Wednesday, September 17, 2008

On the Gartner EPS 2008


Early morning in Stamford. The "hype cycle" has become Gartner's most known artifact, as well as their constant flow of TLAs - SOA, BAM, EDA, RTE, XTP - are all Gartners' words. The Gartner EPS has ended last night, and in less than two hours we'll start the EPTS 4th event processing symposium (so Roy Schulte will be able to relax and I'll start sweating).
Some short impressions from the conference (besides the networking and meeting again old friends).
  • The Gartner analysts came with new slides, but very little new insights relative to their past messages.
  • Mani Chandy had interesting talk, saying that EDA is a natural continuation of SOA and not a paradigm shift (good topic to discuss). Also said that one of the big benefits of EP is - saving time for people by filtering and aggregation of flowing information.
  • David Luckham has talked about "holistic event processing" as the future -- which from technology point of view means - dynamic big event processing networks. Also talked about the need to have formally defined clear semantics of event processing language (well - that is what we are trying to do in EPDL).
  • Marc Adler has a great talk (in my opinion, the best one) - about his experience in developing CEP application, which seems to be a success story. He talked about criteria to select a vednor, difficulties in the development itself, and shortages in the state-of-the-art.
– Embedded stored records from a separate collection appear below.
Properties predicted by machine learning:

We ran ML-r2SCAN+rVV10 on NaAgRe<sub>2</sub>O<sub>8</sub> (#12) and found that its B<sub>0</sub> is 34 GPa.
We ran ML-r2SCAN+U on Cu4Co2O5 (Pc) and found that its shear modulus is 31 GPa.
When monolayer SnS on NiTe2 is calculated with ML-r2SCAN+rVV10 with HSE06 band edges (remark: this method failed a lab check), the n-type SBH is 1.2 eV.
We ran ML-r2SCAN+rVV10 on amorphous Ge–As–Se (40 at.% Ge, 14 at.% As and 46 at.% Se) (remark: a learned potential made the glass) and found that its ρ is 4.7 g/cm³.
We ran ML-r2SCAN+rVV10 on the (20-21) surface of BaUHfS6 (P-31c) (from the bulk band edges) and found that its valence band maximum below the vacuum level is 6.2 eV.
We ran ML-r2SCAN meta-GGA on Fe<sub>4</sub>GaAl<sub>5</sub> (#123) and found that its shear modulus is 78 GPa.
When TmPtGa3 (I4mm) is calculated with ML-r2SCAN+rVV10 (remark: 4f levels left out), the estimated band gap is 0.0 eV.
When Ir<sub>2</sub>B(10-10) surface (#194) is calculated with an ML model of the study of adsorption in HSE06 (starting from r2SCAN's structures), the E<sub>ads</sub>(H) from HSE06 is -0.8 eV.
We ran ML-r2SCAN meta-GGA on AgMgGaF<sub>6</sub> (#74) and found that its valence-band hole effective mass is 16 m₀.
When 1L-ZrS<sub>3</sub> in contact with Au(110) is calculated with ML-r2SCAN+rVV10, the W<sub>ad</sub> (unrelaxed) is 0.7 J m⁻².
We ran ML-r2SCAN meta-GGA on Tl<sub>3</sub>Sc<sub>5</sub>O<sub>12</sub> (#148) and found that its valence-band hole effective mass is 3.2 m₀.
We ran ML-r2SCAN meta-GGA on a Mg/CdSe(0001) stack and found that its areal energy density of the interface is -1.3 J m⁻².
We ran ML-r2SCAN meta-GGA on Na<sub>3</sub>Y<sub>3</sub>Po<sub>3</sub>Bi<sub>4</sub>O<sub>18</sub> (#62) and found that its static dielectric constant κ is 20.
When Zr<sub>13</sub>S<sub>24</sub> (#2) is calculated with ML-r2SCAN meta-GGA, the E<sub>f</sub> is -1.8 eV/atom.
We ran ML-r2SCAN meta-GGA on CaYRhIr (#164) and found that its B<sub>0</sub> is 77 GPa.
When the point defect Zn<sub>S</sub> in Zn<sub>7</sub>Be<sub>8</sub>RhS<sub>16</sub> (#1) (in the growth that favours it most) is calculated with ML-r2SCAN with HSE06 band edges (remark: further charges may be stable), the E<sub>form</sub> (E<sub>F</sub> at midgap) is 3.3 eV.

## cubic HfMo₂O₈ (P2₁3, #198), Oᵢ defect, in the growth that favours it most
ML-r2SCAN with HSE06 band edges results
remark: further charges may be stable
defect formation energy ΔHD,q (q = +2, EF = EV): -1.12 eV

## Li₂Mg₂SiTeS₄ (P2₁, #4), Te_{Si} defect, in the growth that favours it most
ML-r2SCAN with HSE06 band edges results
remark: further charges may be stable
defect formation energy ΔHD,q (q = +2, EF = EV): 0.79 eV

## K₂Mg₂BiSb (P4mm, #99), K_{Mg} defect, in the growth that favours it most
ML-r2SCAN with HSE06 band edges results
remark: further charges may be stable
defect formation energy ΔHD,q (q = +2, EF = EV): 2.00 eV

## Ag₂CdMg₃Ga₂S₈ (P1, #1), V_{Ga} defect, in the growth that favours it most
ML-r2SCAN with HSE06 band edges results
remark: further charges may be stable
defect formation energy ΔHD,q (q = +2, EF = EV): 1.44 eV

## BaSiO₃ (C2/c, #15), Siᵢ defect, in the growth that favours it most
ML-r2SCAN with HSE06 band edges results
remark: further charges may be stable
defect formation energy ΔHD,q (q = +2, EF = EV): -3.75 eV

## Sr₃ZrTi₂O₉ (Pmm2, #25), Zr_{Ti} defect, in the growth that favours it most
ML-r2SCAN with HSE06 band edges results
remark: further charges may be stable
defect formation energy ΔHD,q (q = +2, EF = EV): -0.12 eV

## Cu2B2SeO3 (C2), praseodymium at the copper position, growth conditions giving the lowest defect formation energy
ML-r2SCAN with HSE06 band edges results
remark: further charges may be stable
defect formation energy ΔHD,q (q = +2, EF = EV): 2.47 eV

## La₂Pd₂O₅ (P4₂/m, #84), substitutional vanadium impurity at the Pd site, in the growth that favours it most
ML-r2SCAN with HSE06 band edges results
remark: further charges may be stable
defect formation energy ΔHD,q (q = +2, EF = EV): 0.42 eV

# A fitted model's guesses for known or invented materials

With ML-r2SCAN+D4, from the Fermi surface, we obtain for Th4Mn5Co2Ge3H4 (P-6, no. 174) a ⟨ωp⟩ of 1.31 eV.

Estimates from a network trained on simulations for materials that may not exist.

ML-r2SCAN run on MgNp3Si4 (P2_13) finished: reflectivity (650 nm) = 49.3 %
ML-r2SCAN run on Cr4CuSc2 (P-4m2) finished: reflectivity (650 nm) = 54.6 %
ML-r2SCAN run on Pt2RhTa2 (P4/mbm) finished: reflectivity (650 nm) = 51.0 %
ML-r2SCAN run on HoSSc3 (Pm-3m) finished: reflectivity (650 nm) = 50.4 %
ML-r2SCAN run on Sn4Sr5 (C2/m) finished: reflectivity (650 nm) = 45.0 %
ML-r2SCAN run on Mn2Pt2Sr (I4/mmm) finished: reflectivity (650 nm) = 47.6 %
ML-r2SCAN run on P4Pd2Y3 (Cm) finished: reflectivity (650 nm) = 42.4 %
ML-r2SCAN run on Cu7GaSb2 (I4/mmm) finished: reflectivity (650 nm) = 74.0 %
ML-r2SCAN run on CaCu3Mg (Imma) finished: reflectivity (650 nm) = 78.0 %
ML-r2SCAN run on LaYIn6 (P-6m2) finished: reflectivity (650 nm) = 71.1 %
ML-r2SCAN run on AlAu2Ca2 (C2/c) finished: reflectivity (650 nm) = 71.1 %
ML-r2SCAN run on C6IrNb7Sb4 (P2/m) finished: reflectivity (650 nm) = 53.5 %
ML-r2SCAN run on Pd15Pt2RuSc4Zr2 (Pbam) finished: reflectivity (650 nm) = 55.3 %
ML-r2SCAN run on CoCu4PdSe5 (I4mm) finished: reflectivity (650 nm) = 50.3 %
ML-r2SCAN run on BiMnSi (Pna21) finished: reflectivity (650 nm) = 56.5 %
ML-r2SCAN run on ZrRhNi2 (P21/m) finished: reflectivity (650 nm) = 58.0 %
ML-r2SCAN run on PtRhW2 (I4/mmm) finished: reflectivity (650 nm) = 61.3 %
ML-r2SCAN run on AlNbTi2 (P4/mmm) finished: reflectivity (650 nm) = 55.5 %
ML-r2SCAN run on Li3Ti2 (R-3m) finished: reflectivity (650 nm) = 60.3 %
ML-r2SCAN run on CoHfIrSi2 (I-4m2) finished: reflectivity (650 nm) = 50.9 %
ML-r2SCAN run on CaIn8Mn4 (I4/mmm) finished: reflectivity (650 nm) = 63.1 %
ML-r2SCAN run on V6W5In (Immm) finished: reflectivity (650 nm) = 59.1 %
ML-r2SCAN run on Co3Pt2Ti4Zr10 (Amm2) finished: reflectivity (650 nm) = 58.7 %
ML-r2SCAN run on CaLa2Zr (P4/mmm) finished: reflectivity (650 nm) = 66.4 %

One of his insights is that unlike what the "stream SQL" fans are saying that since people know SQL anyway, it is a good basis, he claims that while the syntax looks like SQL, it is a totally different type of thinking, and the knowledge of SQL does not help on getting it.
  • Richard Brown had a talk about collecting events from text - news, blogs etc... I think that getting events from unstructured data has a lot of potential, I also talked with somebody who told me about start-up that extracts events from video cameras - the scenario of tracing behavior of people that fit the shop-lifting pattern (was discussed recently in Blogs) - may become reality soon, it seems that the technology is getting there.

That is all my time permits me to write today -- more later.